Technically Incorrect offers a slightly twisted take on the tech that's taken over our lives.
I confess that whenever I've watched competitive gamers stare with lightly insane eyes and twitch in an odd staccato, this thought has crossed my mind: They're on drugs, right?
It seems this has crossed other minds too, as the Electronic Sports League, renowned as one of the largest of its kind, has announced that it's going to test for performance-enhancing drugs.
On its own website, the ESL said: "In order to maintain the spirit of fair play within esports, ESL has partnered with NADA (the Nationale Anti Doping Agentur, which is headquartered in Bonn, Germany) to help create an anti-PED policy that is fair, feasible and conclusive while also respecting the privacy of players."
ESL also said it would meet with the World Anti-Doping Agency, in order to see how it can enforce its tests worldwide.
Testing will begin in August at ESL One Cologne, the world's largest Counter-Strike: Global Offensive tournament held in Cologne, Germany. It will take the form of skin-testing. I have contacted the ESL to ask which specific drugs will be tested for. I will update, should I hear.

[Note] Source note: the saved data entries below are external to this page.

SrPbMo2O8 (I-4m2) was studied in r²SCAN, where its energy offset between the first and second valence bands equals 0.54 eV.

BiAsTe$_3$ (P2$_1$/m) was studied in r²SCAN+rVV10, where its energy offset between the first and second valence bands equals 0.16 eV.

the barium tin fluoride BaSnF₆ (R-3, rhombohedral) was studied in r²SCAN, where its energy offset between the first and second valence bands equals 0.00 eV.

Mg$_3$K$_2$O$_4$ (C2/c) was studied in r²SCAN, where its energy offset between the first and second valence bands equals 0.00 eV.

Ag$_2$Y$_3$KSe$_6$ (C2/m) was studied in r²SCAN+rVV10, where its energy offset between the first and second valence bands equals 0.14 eV.

Within r²SCAN+rVV10, CdNa$_2$TeS (P3m1) is found to have an energy offset between the first and second valence bands of 0.00 eV.

C$_{12}$H$_{12}$BrP (C2/m) was studied in r²SCAN+rVV10, where its energy offset between the first and second valence bands equals 0.01 eV.

Li$_2$ZnGeO$_4$ (lithium zinc orthogermanate) (Pc) was studied in r²SCAN, where its energy offset between the first and second valence bands equals 0.01 eV.

Within r²SCAN+rVV10, K3NaMg2Cl8 (P-3m1) is found to have an energy offset between the first and second valence bands of 0.03 eV.

Within r²SCAN+rVV10, C₉H₁₄AgN₅S₃ (P6₃/m, #176) is found to have an energy offset between the first and second valence bands of 0.00 eV.

Within r²SCAN+rVV10, NH4SbO2 (P21/c) is found to have an energy offset between the first and second valence bands of 0.01 eV.

V$_2$O$_9$Se$_2$ (P2$_1$/c) was studied in r²SCAN, where its energy offset between the first and second valence bands equals 0.00 eV.

Within r²SCAN+rVV10, Cs$_3$Br$_2$F (Cmcm) is found to have an energy offset between the first and second valence bands of 0.25 eV.

VSbO$_5$ (C2/c) was studied in r²SCAN, where its energy offset between the first and second valence bands equals 0.31 eV.

Na2Cd(SO4)2 (C2/c) was studied in r²SCAN, where its energy offset between the first and second valence bands equals 0.00 eV.

Within r²SCAN+rVV10, C$_{18}$H$_{14}$Cl$_2$N$_2$Zn (P-1) is found to have an energy offset between the first and second valence bands of 0.00 eV.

James Lampkin, ESL's vice-president of pro gaming, told ESPN that it had suspected there had been subterfuge for some time. However, he said that it was the admission of Kory "Semphis" Friesen that he and his team used Adderall -- a drug used to treat attention deficit hyperactivity disorder (ADHD) that can increase alertness and focus -- during a professional tournament that spurred this action. Friesen had been competing at an ESL Counter-Strike tournament in March, which had a prize pool of $250,000.
In a subsequent interview last week, Friesen said: "We were all on Adderall. I don't even give a f***. It was pretty obvious if you listened to the comms. People can hate it or whatever."
Lampkin told ESPN: "Psychostimulants like Adderall and beta-blockers look to be the most popular right now, but in the same way athletics commissions are constantly battling against the newest PEDs available, we expect our challenge to be similar."
The introduction of drug testing shows how big professional gaming has become. As other sports have shown, however, once there's a suspicion the problem can escalate very quickly.
One can only hope that gaming doesn't become like cycling, where every single competitor is looked upon with jaundiced eyes and talked about with a sniffy tone.